Place Louis-Pasteur, 1346 Louvain-La-Neuve

Speaker

Damien François (UCLouvain/CISM)

Description

Everyone is familiar with code versioning, that allows recalling what modification was implementer in the code, by whom, when, and why. The same idea can be transposed to data, but requires a specific set of tools, and while Git is the de facto standard tool for code, it is not really suitable for data. Other options exist, either as a Git plugin, a standalone CLI tool, or a full-featured data management website.
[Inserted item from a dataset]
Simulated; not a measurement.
{"material": "amorphous Hf₀.₅Sc₀.₅O₁.₅N₀.₁₇ on 4H-SiC", "family": "amorphous insulators on GaN and silicon carbide", "design": {"channel": "4H-SiC", "host": "Sc", "guest": "Hf", "share": 0.5, "nitrogen": 0.1}, "what": "one cell of amorphous Hf₀.₅Sc₀.₅O₁.₅N₀.₁₇", "formula": "Hf19Sc19N7O56", "method": "Quenched from the melt with the learned potential PET-MAD, which also gave the vibrations, and relaxed with its cell in r²SCAN (our DFT code). The gap with vibrations is from one snapshot, so its difference from the gap at rest is noisy. A gap is at Γ. It passes over one filled level for every 20 anions, and up to as many empty ones that are spread over fewer than ten atoms. The optical permittivity is from r²SCAN in VASP.", "check_against_measurements": {"summary": "Barriers for holes were compared with 18 photoemission values from three groups, mostly of simple oxides on GaN. A change of insulator within one group's values was 0.63 eV off, against 1.03 eV for predicting no change, but among the metal oxides alone it was hardly better than predicting no change. Barriers for electrons failed the same check (1.6 eV off, no better than no change), and oxynitrides, the interface's own dipole and the other properties are unchecked.", "properties": {"barrier for holes": {"bar": "missed, with an error in a change of 0.63 eV, where 0.5 was allowed and predicting no change gives 1.03", "least_change_taken_as_resolved": "0.65 eV"}}, "failed": {"barrier for electrons": "an error in a change of 1.63 eV, against a bar of 0.50 and 1.60 for predicting no change"}}, "known_limit": "Against 12 measured cases on GaN and SiC, ten of this method's conduction edges were within about 0.8 eV, as often high as low. MgO's was about 3 eV too low, and that of an oxide of Al and Ti 1.5 eV too high. So a change in the barrier for electrons between insulators was no better than predicting none.", "caveats": ["By our own rule, a cell is partly crystallised if its cations' strongest Bragg peak is over half a perfect crystal's. Glassy ones have 0.15 to 0.4 of it, and some lie between.", "The hybrid's gaps of these glasses can miss those of real films by about 2 eV either way. Silica's is 9.9 eV against a measured 8.9 (Afanas'ev and Stesmans, 2000), and MgO's barriers on GaN are 2.3 eV for holes and 0.1 for electrons, against a measured 1.2 and 2.8 (Supardan and colleagues, 2019)."], "quench_ps": 13.8, "partly_crystallised": false, "density_g_cm3": 6.342, "optical_permittivity_zz": 4.212, "gap_ev": {"r2scan": 3.85, "hse06": 4.855, "dielectric_dependent_pbe0": 5.5, "dielectric_dependent_pbe0_with_vibrations": 5.424}, "cations": {"Hf": {"anions_around": 6.158, "median_bond_angstrom": 2.106}, "Sc": {"anions_around": 5.632, "median_bond_angstrom": 2.108}}, "largest_force_left_ev_angstrom": 0.052, "structure_from_learned_potential": {"lattice_angstrom": [[11.091, 0.0, 0.0], [0.0, 11.091, 0.0], [0.0, 0.0, 11.091]], "sites_fractional": [["Hf", 0.9972, 0.0606, 0.8243], ["Sc", 0.129, 0.794, 0.8444], ["Sc", 0.6651, 0.6004, 0.3753], ["O", 0.389, 0.4633, 0.3075], ["Sc", 0.3361, 0.9987, 0.2941], ["O", 0.7226, 0.158, 0.4347], ["O", 0.5406, 0.3163, 0.4519], ["Hf", 0.045, 0.3024, 0.9856], ["O", 0.7534, 0.9652, 0.6204], ["O", 0.834, 0.6537, 0.3917], ["O", 0.2929, 0.7647, 0.9121], ["Hf", 0.9068, 0.8624, 0.6357], ["O", 0.0263, 0.5195, 0.4881], ["O", 0.2215, 0.6027, 0.1873], ["N", 0.6328, 0.2193, 0.6941], ["Hf", 0.3469, 0.879, 0.5681], ["O", 0.3728, 0.1661, 0.3338], ["Sc", 0.9659, 0.3423, 0.7025], ["Hf", 0.2554, 0.3895, 0.7325], ["Hf", 0.8662, 0.5829, 0.5598], ["Sc", 0.3766, 0.8327, 0.0512], ["Sc", 0.8917, 0.5598, 0.8946], ["O", 0.1573, 0.154, 0.8014], ["O", 0.3207, 0.0198, 0.6853], ["O", 0.023, 0.021, 0.6369], ["O", 0.4914, 0.7916, 0.659], ["O", 0.9652, 0.8603, 0.4589], ["Sc", 0.3621, 0.6521, 0.3106], ["Hf", 0.4829, 0.4599, 0.9112], ["O", 0.2789, 0.733, 0.4542], ["Sc", 0.2437, 0.4166, 0.1727], ["Sc", 0.3629, 0.6613, 0.7624], ["Hf", 0.5759, 0.8316, 0.2522], ["O", 0.429, 0.1148, 0.9032], ["O", 0.2509, 0.5349, 0.6348], ["N", 0.6984, 0.4921, 0.5342], ["Hf", 0.6195, 0.8631, 0.5321], ["Hf", 0.0315, 0.3461, 0.4217], ["O", 0.4272, 0.3269, 0.7958], ["Hf", 0.6534, 0.6621, 0.0378], ["O", 0.8803, 0.3084, 0.5417], ["N", 0.0054, 0.7956, 0.1601], ["Hf", 0.031, 0.968, 0.1198], ["O", 0.9236, 0.0022, 0.261], ["O", 0.6471, 0.4378, 0.8002], ["O", 0.7286, 0.7511, 0.1845], ["O", 0.2236, 0.9878, 0.4699], ["Sc", 0.7472, 0.3344, 0.4129], ["Sc", 0.5575, 0.1319, 0.3676], ["O", 0.4871, 0.5445, 0.676], ["O", 0.8677, 0.3692, 0.9641], ["N", 0.6368, 0.4728, 0.0427], ["O", 0.1573, 0.0026, 0.2399], ["O", 0.7557, 0.7316, 0.6225], ["Sc", 0.4541, 0.1544, 0.7251], ["O", 0.879, 0.497, 0.7263], ["O", 0.5507, 0.8222, 0.0566], ["Sc", 0.8154, 0.4246, 0.1399], ["Hf", 0.5667, 0.389, 0.6241], ["O", 0.5656, 0.2452, 0.201], ["O", 0.5212, 0.6412, 0.8905], ["O", 0.9935, 0.7019, 0.6448], ["O", 0.5311, 0.6269, 0.2095], ["N", 0.3373, 0.2557, 0.6026], ["O", 0.3139, 0.5156, 0.8601], ["O", 0.1373, 0.956, 0.9486], ["O", 0.0933, 0.3876, 0.8373], ["Sc", 0.5317, 0.1169, 0.0761], ["O", 0.2257, 0.7739, 0.686], ["Hf", 0.7273, 0.2756, 0.8564], ["Hf", 0.5323, 0.4239, 0.1896], ["O", 0.7549, 0.6722, 0.8848], ["Hf", 0.0529, 0.0032, 0.3932], ["N", 0.8784, 0.1938, 0.7763], ["Hf", 0.1928, 0.1338, 0.6051], ["O", 0.187, 0.3545, 0.3338], ["O", 0.3812, 0.8204, 0.2366], ["O", 0.3981, 0.4041, 0.0662], ["Sc", 0.353, 0.3155, 0.4224], ["O", 0.0509, 0.6508, 0.9288], ["O", 0.9526, 0.885, 0.8137], ["Sc", 0.15, 0.653, 0.5555], ["O", 0.1163, 0.3146, 0.612], ["O", 0.8749, 0.5803, 0.0874], ["O", 0.9004, 0.3476, 0.2968], ["O", 0.0663, 0.4326, 0.1069], ["Sc", 0.6385, 0.6325, 0.7393], ["O", 0.6939, 0.4499, 0.2793], ["O", 0.5441, 0.0103, 0.2262], ["Hf", 0.2624, 0.0988, 0.9562], ["O", 0.9861, 0.123, 0.005], ["O", 0.6654, 0.1678, 0.9752], ["Hf", 0.0559, 0.6322, 0.1069], ["O", 0.3476, 0.0114, 0.0922], ["O", 0.7095, 0.8846, 0.3739], ["N", 0.4825, 0.9697, 0.4707], ["Sc", 0.7782, 0.146, 0.6074], ["O", 0.0711, 0.1671, 0.45], ["O", 0.21, 0.244, 0.0456], ["Sc", 0.8627, 0.8126, 0.2975], ["O", 0.5427, 0.7276, 0.4146]]}, "structure_after_r2scan": {"lattice_angstrom": [[11.136, -0.171, -0.097], [-0.171, 11.219, 0.033], [-0.097, 0.033, 10.984]], "sites_fractional": [["Hf", 0.999, 0.0642, 0.8183], ["Sc", 0.13, 0.7935, 0.8424], ["Sc", 0.6623, 0.5998, 0.3842], ["O", 0.393, 0.4661, 0.3096], ["Sc", 0.3322, 0.9941, 0.296], ["O", 0.719, 0.1596, 0.4348], ["O", 0.5416, 0.3164, 0.4493], ["Hf", 0.0425, 0.3045, 0.9918], ["O", 0.7508, 0.9637, 0.6213], ["O", 0.8332, 0.6503, 0.393], ["O", 0.2914, 0.7566, 0.9117], ["Hf", 0.9022, 0.8623, 0.6334], ["O", 0.0241, 0.5162, 0.4944], ["O", 0.2296, 0.6049, 0.1847], ["N", 0.6315, 0.2187, 0.6922], ["Hf", 0.3439, 0.8786, 0.567], ["O", 0.3717, 0.1621, 0.3332], ["Sc", 0.9685, 0.3435, 0.7022], ["Hf", 0.2575, 0.389, 0.7297], ["Hf", 0.8694, 0.5836, 0.5639], ["Sc", 0.369, 0.8393, 0.0504], ["Sc", 0.8855, 0.5618, 0.9009], ["O", 0.1661, 0.1437, 0.7981], ["O", 0.3262, 0.0222, 0.6775], ["O", 0.0167, 0.0281, 0.6306], ["O", 0.4863, 0.7924, 0.6563], ["O", 0.9621, 0.8632, 0.4585], ["Sc", 0.3673, 0.6542, 0.3129], ["Hf", 0.4846, 0.4586, 0.911], ["O", 0.2764, 0.7331, 0.4517], ["Sc", 0.246, 0.4209, 0.172], ["Sc", 0.3633, 0.6594, 0.7627], ["Hf", 0.5784, 0.8347, 0.2486], ["O", 0.4173, 0.1221, 0.9098], ["O", 0.247, 0.5371, 0.6367], ["N", 0.6987, 0.4913, 0.5417], ["Hf", 0.6144, 0.8619, 0.5323], ["Hf", 0.0326, 0.3452, 0.4226], ["O", 0.4302, 0.3279, 0.7938], ["Hf", 0.6451, 0.6677, 0.0359], ["O", 0.881, 0.305, 0.5419], ["N", 0.0124, 0.7883, 0.1701], ["Hf", 0.0299, 0.9565, 0.1161], ["O", 0.9216, 0.9947, 0.2523], ["O", 0.6483, 0.4372, 0.801], ["O", 0.73, 0.765, 0.1725], ["O", 0.2185, 0.9848, 0.4687], ["Sc", 0.7461, 0.3357, 0.4159], ["Sc", 0.5555, 0.1319, 0.3647], ["O", 0.4849, 0.54, 0.6741], ["O", 0.8671, 0.3697, 0.9693], ["N", 0.6371, 0.4783, 0.0446], ["O", 0.1552, 0.0015, 0.2362], ["O", 0.755, 0.7298, 0.6211], ["Sc", 0.4509, 0.1558, 0.7315], ["O", 0.8845, 0.4953, 0.7313], ["O", 0.5409, 0.8223, 0.0517], ["Sc", 0.8111, 0.4279, 0.1436], ["Hf", 0.5617, 0.3851, 0.6248], ["O", 0.5645, 0.2494, 0.2011], ["O", 0.5215, 0.6391, 0.8856], ["O", 0.9934, 0.7066, 0.6437], ["O", 0.5343, 0.6296, 0.2057], ["N", 0.3384, 0.258, 0.6001], ["O", 0.3165, 0.5111, 0.8598], ["O", 0.1468, 0.9478, 0.957], ["O", 0.0998, 0.3755, 0.84], ["Sc", 0.5294, 0.1213, 0.0771], ["O", 0.2268, 0.7741, 0.6847], ["Hf", 0.7292, 0.2769, 0.854], ["Hf", 0.5327, 0.4269, 0.192], ["O", 0.7534, 0.6716, 0.8851], ["Hf", 0.0495, 0.0053, 0.3887], ["N", 0.8791, 0.1946, 0.7782], ["Hf", 0.1942, 0.1322, 0.6022], ["O", 0.1879, 0.3608, 0.3367], ["O", 0.3829, 0.8217, 0.2355], ["O", 0.3992, 0.4056, 0.0666], ["Sc", 0.3543, 0.3125, 0.4178], ["O", 0.0478, 0.6534, 0.9282], ["O", 0.9567, 0.8888, 0.8115], ["Sc", 0.1489, 0.6541, 0.555], ["O", 0.1169, 0.3112, 0.6116], ["O", 0.882, 0.5789, 0.093], ["O", 0.8981, 0.349, 0.2975], ["O", 0.0705, 0.4368, 0.1084], ["Sc", 0.6411, 0.6245, 0.7356], ["O", 0.6939, 0.4547, 0.2849], ["O", 0.5569, 0.0122, 0.2216], ["Hf", 0.2539, 0.105, 0.9704], ["O", 0.0015, 0.1202, 0.001], ["O", 0.662, 0.1729, 0.9727], ["Hf", 0.0619, 0.6316, 0.1078], ["O", 0.3507, 0.0169, 0.0995], ["O", 0.7112, 0.8738, 0.3772], ["N", 0.4803, 0.9631, 0.4607], ["Sc", 0.7766, 0.1432, 0.6077], ["O", 0.0744, 0.1687, 0.4418], ["O", 0.2072, 0.2512, 0.0555], ["Sc", 0.8633, 0.8072, 0.2959], ["O", 0.5382, 0.724, 0.4128]]}, "run_times": ["r²SCAN and HSE06 on the channel's crystal in our DFT code (8 atoms): 8 s on 16 vCPUs (Intel Xeon).", "melt, quench and vibrations of the glass with PET-MAD, 6 runs (101 atoms): 1,598 to 2,360 s each on 4 vCPUs (AMD EPYC).", "r²SCAN relaxation of the glass in our DFT code, 6 runs (101 atoms): 128 to 354 s each on 16 vCPUs (AMD EPYC, Intel Xeon).", "levels of the glass in our DFT code, once with HSE06 and twice with dielectric-dependent PBE0, 6 runs (101 atoms): 364 to 923 s each on 16 vCPUs (AMD EPYC, Intel Xeon).", "melt and quench of the insulator on the channel with PET-MAD, 10 runs (275 atoms): 713 to 1,452 s each on 16 vCPUs (AMD EPYC, Intel Xeon).", "r²SCAN relaxation of the stack in our DFT code, 10 runs (371 atoms): 245 to 715 s each on 16 vCPUs (Intel Xeon)."]}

The landscape for data versioning will be presented in this session, with a focus on a simple to use and simple to install CLI tool: Datalad.

Contents:

  • Specific aspects of data versioning vs code versioning
  • The landscape of tools for data versioning
  • Tutorial using Datalad

Prerequisite:

  • Being able to use SSH with private keys 
  • Being familiar with a text editor 
  • Mastering the Linux command line and the GNU utilities (mkdir, cp, scp, etc.)
  • Familiarity with code versioning

Type: Hands-on
Target audience: Everyone
Must: This session is interesting for users who must process data and recall what was done to which data piece.

Presentation materials